On a request from the Ministry of Home Affairs (MoHA), the committee extended its 15-day deadline served to the landless squatting alongside Bagmati from Tilgana to Teku. Earlier, it had sent an SOS to the ministry seeking its support for forceful eviction of the squatters.

In the first week of November, the committee had directed the squatters to leave their huts by November 24. However, the latter ignored the fiat, saying that they won’t leave the place unless they are provided with appropriate alternatives, which later prompted the committee to seek MoHA’s help.

A meeting among the government bodies, including MoHA, Ministry of Physical Planning and Ministry of Environ-ment under the coordination of Home Minister Bijay Kumar Gachhadar on Sunday, decided to form a 17-member taskforce to execute the plan of forceful evacuation provided that the squatters ignore the warning.

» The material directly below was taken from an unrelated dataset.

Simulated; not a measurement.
{"formula": "Mg2Ge", "space_group": "Fm-3m", "property": "barrier to an ion's migration", "of": {"ion": "Mg", "charge": 2, "mechanism": "vacancy", "path": "the easiest"}, "method": {"name": "HSE06 in a supercell, on paths from nudged elastic bands in the learned potential PET-MAD", "program": "The DFT code, with UPET 0.3.1 and ASE 3.30 for the paths", "known_error": "In our tests on 21 barriers of charged defects in insulators, nearly all of them vacancies, HSE06 missed the measured one by 0.16 eV on average and was too low in 17, where r²SCAN missed by 0.13 eV."}, "notes": ["The barrier is the least energy, above the lowest form of one isolated vacancy, at which the hops that were found join into an endless path. The energy to make the vacancy, its binding to other defects, and zero-point motion are left out.", "The supercell has 48 atoms and repeats every 11.0 Å, with the crystal's lattice held. The vacancy is made by removing Mg²⁺, against a uniform background charge, so no polaron goes with it. The lattice is r²SCAN's, and HSE06's own could give another barrier. The potential has no notion of charge, so its own energies may be those of another charge.", "The potential's own values, the neighbours at the saddle and the size corrections come from structures that the learned potential PET-MAD relaxed and DFT didn't. The potential was trained on r²SCAN, and has no notion of charge.", "Each energy has its own size correction, for the strain between the defect and its periodic copies, which the potential finds in a cell of 192 atoms. By a sum over point charges, the charge's interaction with its copies makes the barrier too high by about 0.6 eV divided by the static permittivity, which wasn't calculated.", "HSE06 samples the supercell's whole zone with a mesh of 8 k-points.", "Fixed settings of the search for hops, unless a run says otherwise: BFGS relaxes the defect's forms to 0.015 eV/Å or for 150 steps, whichever comes first. A band starts with 5 to 9 images between its ends, and has springs of 1 eV/Å² and the improved tangent. FIRE moves it to 0.3 eV/Å or for 25 steps, and then, with its top image climbing and looser limits for the others, to 0.04 eV/Å or for 80 steps. A band that passes a resting place is split there. A top image that hasn't settled is then moved on its own, by BFGS. A hop is given up if its ends relax to other places, if over 0.12 eV/Å is left on its top image, or if an atom jumps over 2.2 Å between images. In a larger cell BFGS relaxes each form and saddle to 0.01 eV/Å or for 110 steps, with a saddle kept from moving along its band. Any band still running 120 minutes into the search is stopped, and so is any relaxation at 180 minutes.", "Fixed settings of DFT's correction of a hop: it takes up to 10 quasi-Newton steps, which start from the potential's force constants and move no atom over 0.2 Å. They end once the next is predicted to change the energy by under 0.02 eV, or 0.06 after the last that is allowed, and that change is added. A saddle whose first forces reach 0.15 eV/Å (rms) is also tested by a step off it, if any step is left. HSE06 takes its own such steps after the semilocal functional's, from that one's geometry and force constants wherever it has settled the cell."], "caution": "Some of these results are doubtful; see the notes after them.", "values": {"barrier_eV": 0.48, "path_crosses_the_crystal": "in all three directions", "hops_calculated_in_DFT": [{"between": "two Mg sites", "length_Å": 3.18, "direction": "along ⟨100⟩", "saddle_above_the_lowest_form_eV": 0.48}], "neighbours_of_the_moving_ion": {"at_the_limiting_saddle": "2 Ge at 2.51 Å and 8 Mg at 3.48 Å", "nearest_other_atom_there": "Ge at 3.88 Å", "nearest_Ge_there_had_they_not_moved": "2.25 Å", "nearest_Ge_when_it_is_on_its_lattice_site": "4 at 2.76 Å"}, "size_correction_in_the_barrier_eV": -0.05, "by_the_learned_potential_alone": {"barrier_eV": 0.46, "energies_along_the_limiting_hop_without_size_correction_eV": [0.0, 0.13, 0.38, 0.51, 0.41, 0.16, 0.0], "limiting_hop_bows_by_Å": 0.0}}, "structure": {"cell": {"a": 6.367}, "sites": [["Mg", "8c", 0.25, 0.25, 0.25], ["Ge", "4a", 0, 0, 0]], "relaxed_in": "r²SCAN", "starting_structure": "a measured one from the Crystallography Open Database"}, "ground_state": {"method": "r²SCAN", "program": "dft", "energy_above_hull_meV_per_atom": 0, "magnetic_order": "none"}, "notes_on_the_results": {"notes": ["For the vacancy and the saddle, DFT's energy is that of a structure which the potential relaxed and DFT didn't, since DFT's forces on it were already small.", "For comparison, r²SCAN by the DFT code puts the limiting saddle 0.51 eV above the same form of the vacancy, with the same correction for the cell's size, where HSE06 has 0.48. The semilocal functional's forces were already small for the vacancy and the saddle, which it left as the potential had relaxed them.", "On the vacancy and the saddle as the potential had relaxed them, HSE06 found forces of 0.03 and 0.03 eV/Å (rms), so small that the gain from relaxing was only estimated.", "In the supercell the potential has 0.51 eV for the saddle that limits its own easiest path, and on the same structures, with no atom moved, a second potential, PET-OMat, has 0.46 eV.", "The search follows a limited number of forms and hops, and can miss a lower path. Of 2 candidate hops, 1 was followed to a saddle.", "The remaining notes are on the crystal's structure and ground state.", "In r²SCAN, a gap as narrow as this crystal's is often half the real one, or less."]}, "run_times": {"this_property": ["HSE06 single point, 3 runs: from 6 s (3 atoms, 5×5×5 k-mesh) to 80 s (47 atoms, 2×2×2 k-mesh, charged cell) on 16 vCPUs (AMD EPYC), summing to 2.6 min.", "r²SCAN single point, 3 runs: from 4 s (3 atoms, 5×5×5 k-mesh) to 41 s (47 atoms, 2×2×2 k-mesh, charged cell) on 4 vCPUs (AMD EPYC), summing to 77 s.", "The learned potential PET-MAD, relaxations and nudged elastic bands for a vacancy's hops (47 atoms, at least 1 path, minima and saddles relaxed again with 191 atoms): 35 s on 16 vCPUs (AMD EPYC).", "The learned potential PET-MAD, finite-difference Hessian to precondition DFT's steps, 2 runs (47 atoms): 28 to 29 s each on 4 vCPUs (Intel Xeon).", "Together these used 59 vCPU-minutes."]}}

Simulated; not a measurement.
{"formula": "ScAlV2O6", "space_group": "P1", "property": "piezoelectric response", "method": {"name": "r²SCAN+U (U = 1 eV on V), from the Berry phases and stresses of strained cells, the Born charges and the vibrations at Γ, at 0 K, with those charges from Berry phases, and with the electronic permittivity in HSE06, in its magnetic order", "program": "dft", "known_error": "In our tests of r²SCAN on three crystals like wurtzite, d₃₃ was 2 to 20% from the measured one, and a soft crystal's coefficients, or those whose electrons' and atoms' parts largely cancel, can be much further off; none of those tests was on a magnet."}, "notes": ["Perturbation theory here doesn't take r²SCAN with spin, so the electronic permittivity, on which k² and g rest in part, is HSE06's. In our tests HSE06's electronic permittivity was 5% below the measured one in MnO, and 7 to 25% below PBEsol+U's in four oxides.", "The coefficients are the independent ones of one domain, in Voigt's notation, with x along a and y in the plane of a and b. e is for a held strain, and d for a free crystal. Both change sign in the inverted crystal.", "The remaining notes are on the crystal's structure and ground state.", "In our tests on oxides, the gap in r²SCAN with a U missed measured ones by 0.5 eV on average, and was about as often too wide as too narrow.", "r²SCAN+U can choose the wrong magnetic order, or give one to a crystal that really has none.", "With a U, an order of the d orbitals can distort a crystal far more than it really does."], "caution": "The crystal's structure or ground state is in some doubt; see the notes after the results.", "values": {"largest_longitudinal_e_C_per_m2": 1.42, "largest_longitudinal_d_pC_per_N": 6.6, "largest_shear_d_pC_per_N": 10.8, "size_of_hydrostatic_d_pC_per_N": 1.4, "largest_longitudinal_g_mV_m_per_N": 47.4, "largest_thickness_coupling_k2_percent": 4.3, "largest_shear_thickness_coupling_k2_percent": 6.0, "largest_clamped_film_e31f_C_per_m2": 1.36, "largest_harvesting_figure_GPa": 13.8, "e_C_per_m2": {"e11": 0.42, "e12": -0.4, "e13": -0.11, "e14": 0.36, "e15": 0.45, "e16": -0.35, "e21": -0.34, "e22": -0.22, "e23": -0.08, "e24": 0.82, "e25": 0.0, "e26": -0.58, "e31": 0.29, "e32": 0.11, "e33": -0.08, "e34": -0.27, "e35": -0.05, "e36": -0.09}, "d_pC_per_N": {"d11": 2.2, "d12": -1.9, "d13": -0.6, "d14": 4.2, "d15": 5.0, "d16": -3.4, "d21": -0.9, "d22": -0.3, "d23": -0.1, "d24": 8.7, "d25": 1.2, "d26": -4.9, "d31": 1.1, "d32": 0.0, "d33": -0.6, "d34": -3.1, "d35": -0.8, "d36": -1.1}}, "structure": {"cell": {"a": 5.037, "b": 5.049, "c": 5.399, "alpha": 63.01, "beta": 62.3, "gamma": 60.69}, "sites": [["Sc", "1a", 0, 0, 0], ["Al", "1a", 0.5159, 0.5048, 0.4778], ["V", "1a", 0.2099, 0.1982, 0.3827], ["V", "1a", 0.718, 0.703, 0.8681], ["O", "1a", 0.1291, 0.4219, 0.6693], ["O", "1a", 0.3244, 0.9002, 0.1849], ["O", "1a", 0.4289, 0.7839, 0.6702], ["O", "1a", 0.5937, 0.3142, 0.1909], ["O", "1a", 0.7968, 0.1314, 0.6624], ["O", "1a", 0.8997, 0.5985, 0.1836]], "relaxed_in": "r²SCAN+U (U = 1 eV on V)", "starting_structure": "a calculated one from the Alexandria database"}, "ground_state": {"method": "r²SCAN+U", "program": "dft", "energy_above_hull_meV_per_atom": 51, "magnetic_order": "ferromagnetic"}, "notes_on_the_results": {"notes": ["Elastic constants, with the atoms free and no field: C₁₁ = 365, C₁₂ = 175, C₁₃ = 142, C₂₂ = 360, C₂₃ = 142, C₃₃ = 335, C₄₄ = 91.2, C₅₅ = 98.5 and C₆₆ = 107 GPa, among others.", "The longitudinal e is largest in size along (x, y, z) = (−0.49, −0.75, 0.45), at +1.42 C/m². Of that, +0.05 comes from the electrons with the atoms held, and +1.37 from the atoms' shifts.", "A plate's most nearly longitudinal thickness vibration has a coupling k² of up to 4.3%, with the plate's normal along (x, y, z) = (−0.46, −0.73, 0.51). Along it, the static permittivity with the cell held is 14.4, and the stiffness against stretching is 339 GPa. A shear thickness vibration's k² is up to 6.0%, with the normal along (x, y, z) = (0.53, 0.85, 0.04). Its motion is along (x, y, z) = (−0.07, 0.04, 1.00), with an e of 0.87 C/m² in size and a stiffness at zero field of 85.9 GPa. The static permittivity along that normal is 15.7.", "In a film that its substrate holds in the plane, the transverse coefficient e₃₁,f, which is the charge on its faces for a stretch in the plane, is up to 1.36 C/m² in size, with the film's normal along (x, y, z) = (−0.45, −0.75, 0.49). With that normal, e₃₁,f is −1.36 C/m² for a stretch along (x, y, z) = (−0.25, 0.63, 0.74), against −0.66 for one across that. Of the −1.36, −0.16 comes from the electrons with the atoms held, and −1.20 from the atoms' shifts. The harvesting figure e₃₁,f²/ε is up to 13.8 GPa, with the normal along (x, y, z) = (−0.41, −0.75, 0.52), where e₃₁,f is 1.35 C/m² in size and the film's relative permittivity is 15.0.", "In size, the largest longitudinal d is 6.6 pC/N, along (x, y, z) = (−0.49, −0.72, 0.50). The largest voltage coefficient g of a plate with electrodes on its faces, which is d over the free crystal's permittivity, both along its normal, is 47.4 mV m/N, along (x, y, z) = (−0.46, −0.71, 0.53). The largest shear coefficient of any cut is 10.8 pC/N in size, with the field along (x, y, z) = (0.25, 0.97, 0.00), and the shear in a plane that contains the field. The hydrostatic coefficient, which is the polarisation that an equal pressure on all sides gives, is 1.4 pC/N in size.", "For comparison, the crystal was relaxed again and calculated wholly in PBEsol, with a U of 2.4 eV on V. Its volume there is 0.6% smaller. Its gap on the k-mesh is then 1.13 eV. That gives a largest longitudinal e of 1.37 C/m² and d of 7.3 pC/N. That relaxation, and any run in PBEsol with phonons or Berry phases, count in this record's times, but not in its values.", "The remaining notes are on the crystal's structure and ground state.", "The crystal's relaxation began in space group R3 with 10 atoms in the primitive cell, and didn't keep that symmetry."]}, "run_times": {"this_property": ["r²SCAN+U finite-difference Γ-point phonons with their ground state (10 atoms, 6×6×6 k-mesh, spin-polarised): 10 min on 16 vCPUs (AMD EPYC).", "r²SCAN+U single point with Berry-phase polarisation, 74 runs (10 atoms, spin-polarised): from 14 s (294 k-points) to 98 s (448 k-points) on 16 vCPUs, summing to 61 min.", "HSE06 single point (10 atoms, 100 k-points, spin-polarised): 7.4 min on 16 vCPUs (Intel Xeon).", "HSE06 DFPT permittivity and Born charges with their ground state (10 atoms, 100 k-points, further k-points of its own for the field's response, spin-polarised): 5.9 min on 32 vCPUs (Intel Xeon).", "PBEsol+U single point, 4 runs (20 atoms, spin-polarised): from 13 s (32 k-points, light settings) to 37 s (60 k-points) on 4 vCPUs (AMD EPYC), summing to 92 s.", "PBEsol+U single point, 2 runs (spin-polarised): 15 s (10 atoms, 448 k-points) and 38 s (20 atoms, 210 k-points) on 16 vCPUs (AMD EPYC).", "PBEsol+U search for the lowest filling of the orbitals, 2 runs (20 atoms, 18 k-points, spin-polarised, light settings): 19 s to 1.8 min each on 4 vCPUs (AMD EPYC).", "PBEsol+U relaxation (20 atoms, 60 k-points, spin-polarised, 7 steps): 34 s on 16 vCPUs (AMD EPYC).", "PBEsol+U single point with band energies, 3 runs (10 atoms, 448 k-points, spin-polarised): from 14 s (bands at 15 k-points) to 24 s (bands at 263 k-points) on 16 vCPUs (AMD EPYC), summing to 55 s.", "PBEsol+U DFPT Γ-point phonons, permittivity and Born charges with their ground state (10 atoms, 6×6×6 k-mesh, further k-points of its own for the field's response, spin-polarised): 5.9 min on 16 vCPUs (Intel Xeon).", "PBEsol+U single point with Berry-phase polarisation, 13 runs (10 atoms, 294 k-points, spin-polarised): 10 to 36 s each on 16 vCPUs, summing to 4.8 min.", "Together these used 28 vCPU-hours."]}}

The taskforce led by committee’s chairman Mahesh Bahadur Basnet has representation of three district administrative officers of the Kathmandu Valley, head of all the municipalities in the Valley, DIGs from three different security forces and other stakeholders. “The MoHA is ready for forceful evacuation if our last ultimatum is not followed,” Basnet said.

Earlier, the committee, which has been trying to bring the direct discharge of solid and liquid waste in Bagmati River to an end, faced resistance to execute its second phase of the project due to dense settlements on the Bagmati banks. It has already awarded a contract worth Rs 230 million to launch a sewage management programme from Tilganga to Minbhawan. Twenty-meter area on the either side of Bagmati, Bishnumati and Manohara is public land.

Raju Tamang, secretary of Nepal Settlement Protection Society, the organisation leading protests against the committee decision, claims around 23,000 squatters are residing in 64 settlements inside the Valley. “Everybody has the rights to food, cloth and shelter,” said Tamang. “We won’t leave our abode unless we are provided with appropriate alternatives,” he warned.